» **WHAT TO PRODUCE**
According to the text on Kelly Bolles' truffle experiment, what kinds of trees make up the grove that was planted to foster a crop of the fungi?

» **DOCUMENT SEGMENT**
+--
Grammy...Or Charlie?...


It's hard to believe Kelly Bolles' great horticultural experiment, trifling with truffles, (Trifling for Truffles or there's a Fungus Among us in the Valley), is now in its eighth year. I think about his project and those exotic 'shrooms every time Gladys and I huff and puff our way past the oak and hazelnut grove especially planted to foster a crop of the gourmet fungi. Five years, Kelly told me, the earliest he could expect any sort of crop. "If I could just find a truffle like this, " Kelly grinned, configuring his fingers in the shape of a softball, "I'd have it made." Or something to that effect, in other words a gourmet gold nugget....
+--
» **MATERIAL SHOWN**
measured constants, ωB97M-V's values with no outer waters were 8.1 powers of ten off on average (232% of their mean size), with a mean error of +8.0.", "log₁₀ K of exchange": {"ωB97M-V": 3.5, "PBE0-D3(BJ)": 6.3, "r²SCAN-D4": 5.5, "LC-ωPBE-D3(BJ)": 6.0, "CCSD(T)": 6.0}, "agreement": "The 5 methods agree in sign, and span 2.8, or 80% of ωB97M-V's value. They share the structures and the model of the water, whose errors aren't in that spread.", "in_another_continuum": {"ωB97M-V in C-PCM": 3.4}}], "free_energy's_parts_kJ_per_mol": {"ωB97M-V energy in a vacuum": -1434.3, "ωB97M-V SMD solvation": 236.4, "the protons' cited hydration": 1112.5, "B3LYP-D4 nuclear motion, with spin and symmetry": 65.4, "total with no outer waters": -20.0, "ωB97M-V change to the model with outer waters": 13.5, "total with 12 outer waters": -6.4}, "species": [{"species": "[Zr(OH)₄(H₂O)₂]", "spin": "singlet", "coordination_number": 6, "shape": "distorted octahedral", "opposite_each_other": ["H₂O and OH", "H₂O and OH", "OH and OH"], "bonds_to_the_centre": [{"donor": "OH", "B3LYP-D4_lengths_Å": [2.015, 2.015, 2.033, 2.061], "ωB97M-V_bond_orders": [0.83, 0.83, 0.79, 0.7]}, {"donor": "H₂O", "B3LYP-D4_lengths_Å": [2.362, 2.386], "ωB97M-V_bond_orders": [0.27, 0.25]}], "ωB97M-V_charges_e": {"Zr": 1.71, "H₂O, on average": 0.15, "OH, on average": -0.51}, "most_positive_proton": {"on": "O", "ωB97M-V_charge_e": 0.434, "B3LYP-D4_bond_length_Å": 0.97}, "ωB97M-V_levels_eV": {"highest filled": -10.62, "lowest empty": 0.563}, "ωB97M-V_dipole_D": 12.21, "ωB97M-V_SMD_solvation_energy_kJ_per_mol": -176.8, "CCSD_T1_diagnostic": 0.0161, "B3LYP-D4_zero_point_energy_kJ_per_mol": 250.1, "symmetry_number": 2, "searched": {"relaxations by the learned potential": 264, "constitutions ranked by DFT": 14, "forms that DFT began to relax": 6}, "other_forms": [{"form": "[Zr(OH)₄(H₂O)]", "spin": "singlet", "shape": "trigonal bipyramidal", "donors": {"OH": 4, "H₂O": 1}, "free_energy_above_it_with_no_outer_waters_kJ_per_mol": {"ωB97M-V": 7.4, "PBE0-D3(BJ)": 0.7, "r²SCAN-D4": 7.3, "LC-ωPBE-D3(BJ)": 3.1}}, {"form": "[Zr(OH)₄(H₂O)₃]", "spin": "singlet", "shape": "capped octahedral", "donors": {"H₂O": 3, "OH": 4}, "free_energy_above_it_with_no_outer_waters_kJ_per_mol": {"ωB97M-V": 27.1, "PBE0-D3(BJ)": 32.0, "r²SCAN-D4": 24.3, "LC-ωPBE-D3(BJ)": 34.2}}], "its_clusters_with_outer_waters": [{"hydrogen_bonds_given_to_the_outer_waters": 7, "hydrogen_bonds_taken_from_them": 5, "ωB97M-V_charge_on_them_e": 0.01, "B3LYP-D4_bonds_to_the_centre_Å": {"OH": [2.018, 2.043, 2.054, 2.1], "H₂O": [2.294, 2.315]}, "ωB97M-V_chemical_potential_less_that_with_no_outer_waters_kJ_per_mol": -18.4}, {"hydrogen_bonds_given_to_the_outer_waters": 7, "hydrogen_bonds_taken_from_them": 4, "ωB97M-V_charge_on_them_e": 0.1, "B3LYP-D4_bonds_to_the_centre_Å": {"OH": [2.018, 2.028, 2.04, 2.074], "H₂O": [2.307, 2.366]}, 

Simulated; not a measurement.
{"formula": "Li4Ba", "space_group": "P6_3/mmc", "property": "surface energy and work function", "of": {"face": "(0 0 0 1)", "terminations": ["Li, with 3 Li at 0.60 Å beneath it as cut", "3 Li, with Li at 0.17 Å beneath it as cut"]}, "method": {"name": "r²SCAN on a slab", "program": "dft", "known_error": "In our r²SCAN tests, work functions were 0.2 eV too low on average and up to 0.7 (37 faces of 16 crystals), and five elements' mean surface energies within 21% of measurement; compounds' are untested."}, "notes": ["The surface stress is rough: in our test on one face of a metal, it went from 0.8 to 1.9 N/m with the mesh and the thickness.", "The cut breaks 17.5 Li–Ba (4.00 to 4.11 Å), 17.5 Li–Li (2.93 to 3.30 Å) and 2.9 Ba–Ba (4.62 Å) bonds per nm², for the two new faces together.", "The slab's two sides differ, so its energy and stress are their means, and any pair of numbers is in the order of the terminations.", "The slab is bare and stoichiometric. A learned potential (PET-OMat) chose its cut and starting positions, from which r²SCAN relaxed it, with its middle held. A reconstruction may have been missed, and no other thickness was tried."], "values": {"mean_surface_energy_J_per_m2": 0.46, "work_function_eV": [2.94, 2.9], "mean_tensile_surface_stress_averaged_over_directions_N_per_m": 0.1, "outer_atoms_move_out_from_slab_middle_A": [{"Li": 0.21}, {"Li": -0.03}]}, "structure": {"cell": {"a": 10.892, "c": 8.993}, "sites": [["Li", "2a", 0, 0, 0], ["Li", "4f", "1/3", "2/3", 0.0858], ["Li", "6h", 0.9008, 0.8016, 0.25], ["Li", "12k", 0.163, 0.326, 0.0664], ["Ba", "6h", 0.5277, 0.0554, 0.25]], "relaxed_in": "r²SCAN", "starting_structure": "a measured one from the Crystallography Open Database", "slab": {"atoms": 60, "thickness_A": 18.0, "surface_cell": {"a": 10.89, "b": 10.89, "gamma": 120.0}}}, "ground_state": {"method": "r²SCAN", "program": "dft", "energy_above_hull_meV_per_atom": 0, "magnetic_order": "none"}, "notes_on_the_results": {"notes": ["Another cut of this face gives 0.44 J/m², as the mean of its two sides."]}, "run_times": {"this_property": ["The learned potential PET-OMat, first guess at the structure, which DFT may not use (30 atoms): 16 s on 4 vCPUs (AMD EPYC).", "The learned potential PET-OMat, screening and relaxations of candidate slabs, 4 runs: from 30 s (at most 112 atoms, 1 face) to 3.6 min (at most 200 atoms, 4 faces) on 16 vCPUs, summing to 7.8 min.", "r²SCAN relaxation in a fixed cell, 7 runs (60 atoms, cell with vacuum): from 31 s (16 k-points, 5 steps) to 64 s (16 k-points, 4 steps) on 16 vCPUs, summing to 5.8 min.", "r²SCAN single point, 10 runs: from 14 s (30 atoms, 200 k-points) to 52 s (60 atoms, 25 k-points, cell with vacuum) on 16 vCPUs, summing to 6.1 min.", "Together these used 5.3 vCPU-hours.", "These runs were for 7 cuts of its faces together."]}}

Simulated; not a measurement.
{"formula": "KNa2P3O6N3H3·2H2O", "space_group": "P-1", "property": "spin–orbit splittings at the band edges", "method": {"name": "r²SCAN with spin–orbit coupling", "program": "dft", "known_error": "In our tests on 11 semiconductors with no atom heavier than tellurium, r²SCAN's split-off energies were typically 5% under the measured ones (in Carrier and Wei, arXiv:cond-mat/0403409), while its gaps are usually too narrow, and its spin splittings have had only one test against measurement (Sakano et al., arXiv:1205.3005)."}, "notes": ["The bands, and so the gap, were made self-consistent with spin–orbit coupling, with no atom moved.", "The crystal has an inversion, which with time reversal keeps every level twofold, so no band's spins are split.", "Coordinates of k are in the reciprocal axes of the conventional cell.", "The remaining notes are on the crystal's structure and ground state.", "The gap in r²SCAN is typically 20 to 30% too narrow, by our tests."], "structure": {"cell": {"a": 7.904, "b": 7.984, "c": 8.479, "alpha": 76.31, "beta": 83.3, "gamma": 77.03}, "sites": [["K", "2i", 0.1199, 0.214, 0.4502], ["Na", "2i", 0.3508, 0.3477, 0.0055], ["Na", "2i", 0.4277, 0.4863, 0.3342], ["P", "2i", 0.0518, 0.6643, 0.151], ["P", "2i", 0.2493, 0.7904, 0.8449], ["P", "2i", 0.2883, 0.9111, 0.1398], ["O", "2i", 0.1399, 0.3226, 0.8024], ["O", "2i", 0.1781, 0.4961, 0.2089], ["O", "2i", 0.1968, 0.8813, 0.6748], ["O", "2i", 0.2605, 0.0892, 0.1794], ["O", "2i", 0.269, 0.5568, 0.5647], ["O", "2i", 0.4004, 0.6371, 0.8659], ["O", "2i", 0.4446, 0.7722, 0.1964], ["O", "2i", 0.4531, 0.1959, 0.5109], ["N", "2i", 0.0737, 0.7194, 0.9468], ["N", "2i", 0.1091, 0.8272, 0.2182], ["N", "2i", 0.2875, 0.9416, 0.9364], ["H", "2i", 0.0048, 0.927, 0.2264], ["H", "2i", 0.0416, 0.2149, 0.1026], ["H", "2i", 0.2218, 0.4769, 0.658], ["H", "2i", 0.2457, 0.6717, 0.5924], ["H", "2i", 0.2573, 0.0702, 0.8759], ["H", "2i", 0.4439, 0.8707, 0.5368], ["H", "2i", 0.4838, 0.1976, 0.6192]], "relaxed_in": "r²SCAN", "starting_structure": "a calculated one from the Materials Project"}, "values": {"r²SCAN_gap_without_the_coupling_eV": 5.63, "r²SCAN_gap_with_the_coupling_eV": 5.63, "valence_top_at": "zone-boundary point k = (0.5, 0.5, 0)", "conduction_bottom_at": "Γ", "valence_spin_splitting_meV": 0, "valence_spin_splitting_coefficient_α_eV_Å": 0, "conduction_spin_splitting_meV": 0, "conduction_spin_splitting_coefficient_α_eV_Å": 0}, "ground_state": {"method": "r²SCAN", "program": "dft", "energy_above_hull_meV_per_atom": 62, "magnetic_order": "none"}, "notes_on_the_results": {"notes": ["Without the coupling, neither edge is a threefold level that lies clear of the other bands, so no split-off energy is given."]}, "run_times": {"this_property": ["r²SCAN+SOC single point with band energies (48 atoms, 3×3×3 k-mesh, with a search for the band edges over many further k-points): 32 s on 16 vCPUs (AMD EPYC)."]}}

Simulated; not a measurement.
{"formula": "RbPbCl3", "space_group": "Pm-3m", "property": "lattice thermal conductivity", "of": {"temperature_K": 300}, "method": {"name": "harmonic phonons by finite displacements in r²SCAN+rVV10", "program": "Our DFT code for the forces and phonopy 4.13 for the interpolation, with our own scripts for the force constants and sums", "known_error": "In our tests of r²SCAN, 11 of 136 crystals with a measured structure had an imaginary mode, and in 7 crystals whose lowest mode was at 20i to 73i cm⁻¹, VASP's lay within 9 cm⁻¹ of it."}, "notes": ["The vibrations are calculated without spin–orbit coupling, which can shift them with such heavy atoms.", "The remaining notes are on the crystal's structure and ground state.", "Without spin–orbit coupling, the gap in r²SCAN+rVV10 of a halide of Tl or Pb is typically about 10% too narrow.", "With spin–orbit coupling a gap in r²SCAN+rVV10 is usually too narrow, so it needn't be nearer the real one than the gap without."], "caution": "Some of these results are doubtful; see the notes after them.", "structure": {"cell": {"a": 5.612}, "sites": [["Rb", "1a", 0, 0, 0], ["Pb", "1b", 0.5, 0.5, 0.5], ["Cl", "3c", 0, 0.5, 0.5]], "relaxed_in": "r²SCAN+rVV10", "starting_structure": "a calculated one from the Materials Cloud three-dimensional crystals database, as copied in the data set Massive Atomic Diversity"}, "values": {"conductivity_W_per_m_K": null}, "ground_state": {"method": "r²SCAN+rVV10", "program": "our DFT code", "energy_above_hull_meV_per_atom": 91, "magnetic_order": "none"}, "notes_on_the_results": {"notes": ["No conductivity was calculated, since the Boltzmann equation needs every phonon to be real.", "There are imaginary modes at 10 of the 10 wavevectors that were calculated. The lowest calculated mode is 63i cm⁻¹ at R. It has 100% of its kinetic energy on Cl. Cl moves furthest. So the crystal would distort at 0 K, unless zero-point motion prevents it. Heat can make such a structure stable, which harmonic phonons can't show.", "The remaining notes are on the crystal's structure and ground state.", "Another structure of this formula, one built by analogy with a form of RbPbI₃, in space group Pnma, lies 72 meV per atom below the crystal."]}, "run_times": {"this_property": ["Our DFT code, r²SCAN+rVV10 single point, 5 runs (5 atoms, 128 k-points): 8 to 15 s each on 4 vCPUs (AMD EPYC), summing to 66 s.", "Our DFT code, r²SCAN+rVV10 single point, 20 runs: from 10 s (10 atoms, 64 k-points) to 18 s (20 atoms, 32 k-points) on 16 vCPUs (AMD EPYC), summing to 4.7 min.", "Our DFT code, r²SCAN DFPT permittivity and Born charges with their ground state (5 atoms, 5×5×5 k-mesh, 7×7×7 k-mesh for the density and further k-points of its own for the field's response): 31 s on 4 vCPUs (AMD EPYC).", "phonopy, phonon spectrum and thermal properties from given force constants (5 atoms): 3 s on 4 vCPUs (AMD EPYC).", "phonopy, phonon density of states from given force constants (5 atoms): 3 s on 4 vCPUs (AMD EPYC).", "Together these used 81 vCPU-minutes."]}}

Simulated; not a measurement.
{"formula": "KYF4", "space_group": "P3_1", "property": "band gap under pressure", "method": {"name": "r²SCAN, from cells of slightly less and more volume with the shape and atoms relaxed, at 0 K", "program": "dft", "known_error": "In our tests of r²SCAN on nine mostly stiff crystals without moments, the gap's dE/d ln V was on average 1.0 eV from the measured one and its dE/dP 7 meV per GPa, though a soft crystal's error per GPa can be many times that."}, "notes": ["The remaining notes are on the crystal's structure and ground state.", "The gap of a halide in r²SCAN is typically 25 to 35% too narrow, by our tests."], "caution": "Some of these results are doubtful; see the notes after them.", "structure": {"cell": {"a": 8.137, "c": 10.139}, "sites": [["K", "3a", -0.0011, 0.1665, 0], ["K", "3a", 0.5002, 0.1535, 0.9708], ["Y", "3a", 0.1534, 0.4966, 0.6439], ["Y", "3a", 0.3404, 0.3083, 0.3141], ["F", "3a", 0.0086, 0.6164, 0.7617], ["F", "3a", 0.0465, 0.1849, 0.2573], ["F", "3a", 0.0824, 0.7341, 0.1896], ["F", "3a", 0.136, 0.6428, 0.4587], ["F", "3a", 0.2165, 0.6179, 0.9741], ["F", "3a", 0.2279, 0.0172, 0.4113], ["F", "3a", 0.4595, 0.1396, 0.2243], ["F", "3a", 0.5301, 0.1594, 0.7165]], "relaxed_in": "r²SCAN", "starting_structure": "a calculated one from the Materials Cloud three-dimensional crystals database, as copied in the data set Massive Atomic Diversity"}, "values": {"gap_slope_with_pressure_meV_per_GPa": null, "gap_slope_with_log_volume_eV": null, "least_direct_gap_slope_with_log_volume_eV": null, "hydrostatic_bulk_modulus_GPa": 55.0}, "ground_state": {"method": "r²SCAN", "program": "dft", "energy_above_hull_meV_per_atom": 14, "band_gap_eV": 7.78, "magnetic_order": "none"}, "notes_on_the_results": {"notes": ["With 2% less and more volume (steps of 0.02 in ln V), and the shape and atoms relaxed, the pressure changes by +1.14 and −1.06 GPa, which is a bulk modulus of 55.0 GPa. Each 1% of volume changes a by 0.33% and c by 0.34%.", "The r²SCAN gap changes by +81 meV when squeezed and by −107 meV when stretched. Those make no single slope. The squeezed side alone gives a dE/d ln V of −4.03 eV and the stretched side −5.37, and neither counts as a result.", "The least direct gap changes by +62 meV when squeezed and by −125 meV when stretched. Those make no single slope. The squeezed side alone gives a dE/d ln V of −3.09 eV and the stretched side −6.26, and neither counts as a result.", "The remaining notes are on the crystal's structure and ground state.", "The crystal lies 14 meV per atom above another structure of this formula, one built by analogy with a form of KGdF₄, in space group Pnma."]}, "run_times": {"this_property": ["r²SCAN relaxation in a fixed cell, 5 runs (36 atoms, 81 k-points): from 25 s (1 step) to 68 s (5 steps) on 16 vCPUs (AMD EPYC), summing to 3.8 min.", "r²SCAN single point with band energies, 3 runs (36 atoms, 18 k-points, bands at 17 k-points): 16 s each on 16 vCPUs (AMD EPYC), summing to 48 s.", "Together these used 73 vCPU-minutes."]}}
+--
» **ANSWER FOR THE TASK**
Oak and hazelnut.